[What is needed]: Retype the material, please. Every line must match.

[Data to use]:
{"formula": "NaMn2InS4", "sg": "I-42m", "xc": "optB88-vdW", "formation energy from the elements [eV per atom]": -0.91}
{"formula": "Ba2SrSeO6", "sg": "R-3", "xc": "DFT (PBEsol)", "calculated band-gap energy [eV]": 2.66}
{"formula": "NaGdO2", "sg": "I41/amd", "case": "+3% biaxial strain in the (001) plane, other dimensions held", "xc": "DFT (PBE)", "max. atomic spin moment ms [Bohr magnetons]": 6.803, "E(ε) − E(0) [meV per atom]": 20.42, "mean in-plane normal stress in the tension-positive convention [GPa]": 6.873}
{"formula": "PbHfO3", "sg": "Cm", "xc": "SevenNet-l3i5 (machine-learned potential)", "formation energy from the elements [eV per atom]": -2.43}
{"formula": "L12 Pd3Fe", "sg": "Pm-3m", "xc": "SCAN", "density of electronic states g(E) within roughly 0.2 eV on either side of the Fermi level [states/eV per atom]": 0.610, "average Fermi velocity [10⁵ m/s]": 3.948, "degree of spin polarisation around EF [%]": -50.64, "max. atomic spin moment ms [Bohr magnetons]": 3.523, "expt.": "ordered moment = 2.73 μB (ordered AuCu3 type, for Fe)"}
{"formula": "SrZrO3", "sg": "Imma", "xc": "DFT (PBE)", "remark": "doubtful: it includes the strain energy of another functional's geometry", "formation energy from the elements [eV per atom]": -3.25, "expt.": "SrZrO3 (Pnma): formation enthalpy = -1767.3 kJ/mol (298 K)"}
{"formula": "SrCaTi2O6", "sg": "P4/mmm", "xc": "DFT (LDA)", "calculated Eg (direct) [eV]": 1.817}
{"formula": "Al2CS", "sg": "R3m", "xc": "DFT (PBEsol)", "remark": "without LO-TO splitting", "maximum zone-center phonon frequency (no LO-TO splitting) [1/cm]": 730}
{"formula": "Zr2Mo2C3Si", "sg": "P63mc", "case": "uniaxially strained by -2% along [0001]", "xc": "DFT (r2SCAN)", "density of electronic states g(E) within roughly 0.4 eV on either side of the Fermi level [states/eV per atom]": 0.349, "E(ε) − E(0) [meV per atom]": 4.627, "uniaxial stress σ (positive in tension) [GPa]": -5.533}
{"formula": "rock-salt SrO", "sg": "Fm-3m", "xc": "DFT (PBEsol)", "formation energy from the elements [eV per atom]": -2.83, "expt.": "formation enthalpy = -141 kcal/mol, or -3.06 eV/atom (rock salt)"}
{"formula": "LaYCr2O6", "sg": "R3", "case": "at 7.5 GPa", "xc": "DFT (PBEsol)", "max. atomic spin moment ms [Bohr magnetons]": 2.171}
{"formula": "Zn2SeTe", "sg": "P3m1", "case": "uniaxially strained by -3.6% along [0001]", "xc": "PBE+D3(BJ)", "me* [m₀]": 0.11}
{"formula": "Cu2MgSi2O6", "sg": "R-3", "xc": "PBE+D4", "remark": "doubtful: it includes the strain energy of another functional's geometry", "formation energy from the elements [eV per atom]": -1.85}
{"formula": "CsRbO", "sg": "F-43m", "case": "-1.5% biaxial strain in the (001) plane", "xc": "GW (G0W0@PBEsol)", "calculated band-gap energy [eV]": 2.80}
{"formula": "YScAlN3", "sg": "Imm2", "xc": "DFT (LDA)", "remark": "without LO-TO splitting", "maximum zone-center phonon frequency (no LO-TO splitting) [1/cm]": 617}
{"formula": "CoCuGaSb", "sg": "Pmc21", "case": "(001) biaxial strain, ε = -1%", "xc": "PW91", "density of electronic states g(E) within roughly 0.2 eV on either side of the Fermi level [states/eV per atom]": 0.339}
{"formula": "Co3Ni2Si10", "sg": "Immm", "case": "+3% biaxial strain in the (001) plane, other dimensions held", "xc": "LAK", "density of electronic states g(E) within roughly 0.4 eV on either side of the Fermi level [states/eV per atom]": 0.214}
{"formula": "SnSi2Ge3", "sg": "C222", "case": "(001) biaxial strain, ε = +1%", "xc": "DFT (PBEsol)", "E(ε) − E(0) [meV per atom]": 1.703, "mean in-plane normal stress in the tension-positive convention [GPa]": 1.194}
{"formula": "ScPb2TaO6", "sg": "Pmm2", "case": "uniaxially strained by -1% along [100]", "xc": "DFT (PBE)", "cell volume per atom [Å3/atom]": 14.2}
{"formula": "SnGe7", "sg": "Cm", "xc": "rSCAN", "remark": "doubtful: it includes the strain energy of another functional's geometry", "formation energy from the elements [eV per atom]": 0.05}
{"formula": "LaYAl2S6", "sg": "R32", "case": "+1.2% biaxial strain in the (0001) plane", "xc": "DFT (PBEsol)", "εzz (z normal to the (0001) plane) [%]": -1.160}
{"formula": "HfFeCoNi", "sg": "P4mm", "xc": "DFT (PBEsol)", "net magnetic moment μ [Bohr magnetons per atom]": 0.89}
{"formula": "HfZrCN", "sg": "P3m1", "xc": "DFT (PBE)", "a-axis lattice constant [Å]": 3.216, "unit-cell parameter c [Å]": 5.538, "density [g cm⁻³]": 9.903, "mean NN distance [Å]": 2.303}
{"formula": "LiGaO2", "sg": "P4/mmm", "xc": "PBE+D3", "remark": "doubtful", "cell volume per atom [Å3/atom]": 8.5, "expt.": "LiGaO2 (Pna21): volume = 10.75 Å³/atom (diffraction)"}
{"formula": "Sc3In2AlN6", "sg": "P3m1", "xc": "DFT (PBEsol)", "calculated Eg (direct) [eV]": 1.184}
{"formula": "PbGe7", "sg": "P3m1", "xc": "DFT (PBEsol)", "formation energy from the elements [eV per atom]": 0.13}
{"formula": "HfSnSe4", "sg": "Cmmm", "xc": "DFT (r2SCAN)", "remark": "doubtful: it includes the strain energy of another functional's geometry", "formation energy from the elements [eV per atom]": -0.81}
{"formula": "YInSiGeO7", "sg": "P1", "xc": "DFT (PBE)", "me* [m₀]": 0.40}
{"formula": "c-BP", "case": "uniaxially strained by -1% along [111]", "xc": "PBE+D3", "calculated band-gap energy [eV]": 1.20, "expt.": "unstrained BP (zinc blende, F-43m): band gap = 2.0 eV"}
{"formula": "Al3PAs2", "sg": "P3m1", "case": "+2.4% equibiaxial strain in (0001), other strain components zero", "xc": "DFT (PBEsol)", "remark": "without LO-TO splitting", "maximum zone-center phonon frequency (no LO-TO splitting) [1/cm]": 410}
{"formula": "Ta2VC3", "sg": "Immm", "case": "(100) biaxial strain, ε = -1.2%", "xc": "PET-MAD-S 1.6 (machine-learned potential)", "cell volume per atom [Å3/atom]": 10.3}
{"formula": "InBNSb", "sg": "P3m1", "case": "(0001) biaxial strain, ε = +2.4%", "xc": "DFT (PBEsol)", "density of electronic states g(E) within roughly 0.2 eV on either side of the Fermi level [states/eV per atom]": 0.138, "E(ε) − E(0) [meV per atom]": 13.00, "mean in-plane normal stress in the tension-positive convention [GPa]": 4.889}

[Exercise output]:
{"formula": "NaMn2InS4", "sg": "I-42m", "xc": "optB88-vdW", "formation energy from the elements [eV per atom]": -0.91}
{"formula": "Ba2SrSeO6", "sg": "R-3", "xc": "DFT (PBEsol)", "calculated band-gap energy [eV]": 2.66}
{"formula": "NaGdO2", "sg": "I41/amd", "case": "+3% biaxial strain in the (001) plane, other dimensions held", "xc": "DFT (PBE)", "max. atomic spin moment ms [Bohr magnetons]": 6.803, "E(ε) − E(0) [meV per atom]": 20.42, "mean in-plane normal stress in the tension-positive convention [GPa]": 6.873}
{"formula": "PbHfO3", "sg": "Cm", "xc": "SevenNet-l3i5 (machine-learned potential)", "formation energy from the elements [eV per atom]": -2.43}
{"formula": "L12 Pd3Fe", "sg": "Pm-3m", "xc": "SCAN", "density of electronic states g(E) within roughly 0.2 eV on either side of the Fermi level [states/eV per atom]": 0.610, "average Fermi velocity [10⁵ m/s]": 3.948, "degree of spin polarisation around EF [%]": -50.64, "max. atomic spin moment ms [Bohr magnetons]": 3.523, "expt.": "ordered moment = 2.73 μB (ordered AuCu3 type, for Fe)"}
{"formula": "SrZrO3", "sg": "Imma", "xc": "DFT (PBE)", "remark": "doubtful: it includes the strain energy of another functional's geometry", "formation energy from the elements [eV per atom]": -3.25, "expt.": "SrZrO3 (Pnma): formation enthalpy = -1767.3 kJ/mol (298 K)"}
{"formula": "SrCaTi2O6", "sg": "P4/mmm", "xc": "DFT (LDA)", "calculated Eg (direct) [eV]": 1.817}
{"formula": "Al2CS", "sg": "R3m", "xc": "DFT (PBEsol)", "remark": "without LO-TO splitting", "maximum zone-center phonon frequency (no LO-TO splitting) [1/cm]": 730}
{"formula": "Zr2Mo2C3Si", "sg": "P63mc", "case": "uniaxially strained by -2% along [0001]", "xc": "DFT (r2SCAN)", "density of electronic states g(E) within roughly 0.4 eV on either side of the Fermi level [states/eV per atom]": 0.349, "E(ε) − E(0) [meV per atom]": 4.627, "uniaxial stress σ (positive in tension) [GPa]": -5.533}
{"formula": "rock-salt SrO", "sg": "Fm-3m", "xc": "DFT (PBEsol)", "formation energy from the elements [eV per atom]": -2.83, "expt.": "formation enthalpy = -141 kcal/mol, or -3.06 eV/atom (rock salt)"}
{"formula": "LaYCr2O6", "sg": "R3", "case": "at 7.5 GPa", "xc": "DFT (PBEsol)", "max. atomic spin moment ms [Bohr magnetons]": 2.171}
{"formula": "Zn2SeTe", "sg": "P3m1", "case": "uniaxially strained by -3.6% along [0001]", "xc": "PBE+D3(BJ)", "me* [m₀]": 0.11}
{"formula": "Cu2MgSi2O6", "sg": "R-3", "xc": "PBE+D4", "remark": "doubtful: it includes the strain energy of another functional's geometry", "formation energy from the elements [eV per atom]": -1.85}
{"formula": "CsRbO", "sg": "F-43m", "case": "-1.5% biaxial strain in the (001) plane", "xc": "GW (G0W0@PBEsol)", "calculated band-gap energy [eV]": 2.80}
{"formula": "YScAlN3", "sg": "Imm2", "xc": "DFT (LDA)", "remark": "without LO-TO splitting", "maximum zone-center phonon frequency (no LO-TO splitting) [1/cm]": 617}
{"formula": "CoCuGaSb", "sg": "Pmc21", "case": "(001) biaxial strain, ε = -1%", "xc": "PW91", "density of electronic states g(E) within roughly 0.2 eV on either side of the Fermi level [states/eV per atom]": 0.339}
{"formula": "Co3Ni2Si10", "sg": "Immm", "case": "+3% biaxial strain in the (001) plane, other dimensions held", "xc": "LAK", "density of electronic states g(E) within roughly 0.4 eV on either side of the Fermi level [states/eV per atom]": 0.214}
{"formula": "SnSi2Ge3", "sg": "C222", "case": "(001) biaxial strain, ε = +1%", "xc": "DFT (PBEsol)", "E(ε) − E(0) [meV per atom]": 1.703, "mean in-plane normal stress in the tension-positive convention [GPa]": 1.194}
{"formula": "ScPb2TaO6", "sg": "Pmm2", "case": "uniaxially strained by -1% along [100]", "xc": "DFT (PBE)", "cell volume per atom [Å3/atom]": 14.2}
{"formula": "SnGe7", "sg": "Cm", "xc": "rSCAN", "remark": "doubtful: it includes the strain energy of another functional's geometry", "formation energy from the elements [eV per atom]": 0.05}
{"formula": "LaYAl2S6", "sg": "R32", "case": "+1.2% biaxial strain in the (0001) plane", "xc": "DFT (PBEsol)", "εzz (z normal to the (0001) plane) [%]": -1.160}
{"formula": "HfFeCoNi", "sg": "P4mm", "xc": "DFT (PBEsol)", "net magnetic moment μ [Bohr magnetons per atom]": 0.89}
{"formula": "HfZrCN", "sg": "P3m1", "xc": "DFT (PBE)", "a-axis lattice constant [Å]": 3.216, "unit-cell parameter c [Å]": 5.538, "density [g cm⁻³]": 9.903, "mean NN distance [Å]": 2.303}
{"formula": "LiGaO2", "sg": "P4/mmm", "xc": "PBE+D3", "remark": "doubtful", "cell volume per atom [Å3/atom]": 8.5, "expt.": "LiGaO2 (Pna21): volume = 10.75 Å³/atom (diffraction)"}
{"formula": "Sc3In2AlN6", "sg": "P3m1", "xc": "DFT (PBEsol)", "calculated Eg (direct) [eV]": 1.184}
{"formula": "PbGe7", "sg": "P3m1", "xc": "DFT (PBEsol)", "formation energy from the elements [eV per atom]": 0.13}
{"formula": "HfSnSe4", "sg": "Cmmm", "xc": "DFT (r2SCAN)", "remark": "doubtful: it includes the strain energy of another functional's geometry", "formation energy from the elements [eV per atom]": -0.81}
{"formula": "YInSiGeO7", "sg": "P1", "xc": "DFT (PBE)", "me* [m₀]": 0.40}
{"formula": "c-BP", "case": "uniaxially strained by -1% along [111]", "xc": "PBE+D3", "calculated band-gap energy [eV]": 1.20, "expt.": "unstrained BP (zinc blende, F-43m): band gap = 2.0 eV"}
{"formula": "Al3PAs2", "sg": "P3m1", "case": "+2.4% equibiaxial strain in (0001), other strain components zero", "xc": "DFT (PBEsol)", "remark": "without LO-TO splitting", "maximum zone-center phonon frequency (no LO-TO splitting) [1/cm]": 410}
{"formula": "Ta2VC3", "sg": "Immm", "case": "(100) biaxial strain, ε = -1.2%", "xc": "PET-MAD-S 1.6 (machine-learned potential)", "cell volume per atom [Å3/atom]": 10.3}
{"formula": "InBNSb", "sg": "P3m1", "case": "(0001) biaxial strain, ε = +2.4%", "xc": "DFT (PBEsol)", "density of electronic states g(E) within roughly 0.2 eV on either side of the Fermi level [states/eV per atom]": 0.138, "E(ε) − E(0) [meV per atom]": 13.00, "mean in-plane normal stress in the tension-positive convention [GPa]": 4.889}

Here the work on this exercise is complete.